Though the auction is only the tip of the iceberg. " The training starts a few months before this performance. Goods-dealers deliver pelts to the storage area and experts from the auction company sort them into lots. Every lot is compared with goods, which are similar in quality. The lots, which are similar in quality, are usually close together to form rows - the strings. The second stage of the process is when clients inspect the goods - this starts approximately one week before the auction begins", Victor Chipurnoy answers this FAQ for the uninitiated. As for the auction itself it now takes 2-3 days and resembles more a play involving a single actor than an exclusive business proceeding.
The knock of a knocker means hundreds and thousands of dollars. Responsibility is great. If a host is delayed, he loses $5. It might seem like a trifle but as a result this sum becomes huge. At the last auction Chipurnoy and colleagues "knocked" their way up to $10 million.
The auction is a constant struggle. The most terrible situation is when demand is low. Then customers pull back and everyone tries to lower the price. An auctioneer must struggle for every dollar. "If on the contrary, the market is good, there are still problems. Everybody wants to buy one lot and you have to define honestly, who was the last bidder" - says Victor Chipurnoy. "But, can you imagine: three hands go up at the same time! The final decision rests with the host. If arguments flare up - you must react immediately, suppress the objections and tell a joke. The most dangerous situation is when the auction becomes a bear-pit and chaos breaks out. The auctioneer must restore order. Sometimes it happens that an auctioneer irritates the public: he is too slow, he stammers, or makes mistakes. This is also impossible."
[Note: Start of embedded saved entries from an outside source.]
First-principles data

| Crystal | Space group | System | lab value | Method | Remark | Result |
|---|---|---|---|---|---|---|
| WMoTe4 | P-6m2 | - | - | rev-vdW-DF2 | - | volume 25.4 Å³/atom |
| CoCuSn2 | P-6m2 | -2% uniaxial strain along [11-20] | - | DFT (PBE) | - | electronic DOS in a window of about ±0.2 eV centered on the Fermi energy 0.767 states/eV per atom; strain energy per atom 1.524 meV/atom; uniaxial stress (tension positive) -1.259 GPa |
| TiSi4C5 | Imm2 | - | - | r2SCAN meta-GGA | - | effective mass of electrons 0.39 m0 |
| ordered W0.5Mo0.5O3 | Imma | - | - | r2SCAN meta-GGA | doubtful | effective mass of electrons 0.26 m0 |
| cobalt(II) oxide | P42/mmc | - | - | DFT (PBE) | doubtful | net magnetization 0.21 μB per atom |
| silver iodide | Fm-3m | - | AgI (β, P63mc): shear modulus 4.4 GPa, Young's modulus 12 GPa | GFN1-xTB (tight binding) | - | Voigt–Reuss–Hill shear modulus 16.78 GPa; E_VRH 46.00 GPa; elastic stiffness constant C11 96.44 GPa; elastic stiffness constant C12 40.49 GPa; elastic stiffness constant C44 11.76 GPa |
| LiOsSi2O6 | Fm-3m | - | - | MACE-MPA-0 (machine-learned potential) | - | minimum optical phonon frequency ω_min at the Γ point (imaginary modes negative) -279.8 cm⁻¹ |
| ordered PtGe0.5Si0.5 | P21/m | - | - | r2SCAN meta-GGA | doubtful: it includes the strain energy of another functional's geometry | formation enthalpy -0.59 eV/atom |
| titanium dioxide | P42/nmc | - | TiO2 (anatase, I41/amd): band gap 3.2 eV | GW (G₀W₀@PBE) | - | computed band gap 3.80 eV |
| Ta2MoIn | Fm-3m | - | - | DFT (PBE) | - | volume 18.2 Å³/atom |
| CdMnSSe | R3m | +1% biaxial strain in the (0001) plane | - | SevenNet-0 (machine-learned potential) | - | strain energy per atom 1.582 meV/atom; average in-plane stress (tensile positive) 1.227 GPa |
| Sc2O2Se | I4/mmm | at 15 GPa | - | DFT (PBEsol) | - | direction-averaged hole mass mh (harmonic mean) 0.440 m0 |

Customers compete among themselves. They don"t want to reveal exactly who bought a lot. Customers signal their "agreement" to buy a lot with a raise of a hand or a pencil, or with a nod of the head.
"An auctioneer who works for a long time knows all the client"s habits and their mimic signs" - Chipurnoy explains. "An incompetent person would never understand who had bought a lot. But, to tell the truth, sometimes you have to ask again - so you "spit out" a client. As a rule, an auctioneer rarely makes mistakes and there are few returns. But, sometimes a customer says that he has not bought the lot in question. But, these are often not the mistakes of the auctioneer. It"s just that the client has calculated and decided not to buy the lot and so, blames the auctioneer for the error.
A curious case at the St-Petersburg auction was connected with a customer from Japan. "He came to us for the first time and he had been ordered by his bosses to buy a lot, which consisted of 10 sovkhoz sable pelts. This was too small a number to create a fur garment from, but the pelts were of excellent quality and could be used in advertising. The Japanese representative probably missed something. And there are "sharks" sitting at the auction, who were goading him. This lot had a start price of either $50 or $70 and could possibly sell for $300-400, but they knocked the price up to $8 000. People in the hall were furious. Something like that has never happened at our auctions. That representative never came to us again; they say that he was fired from his job.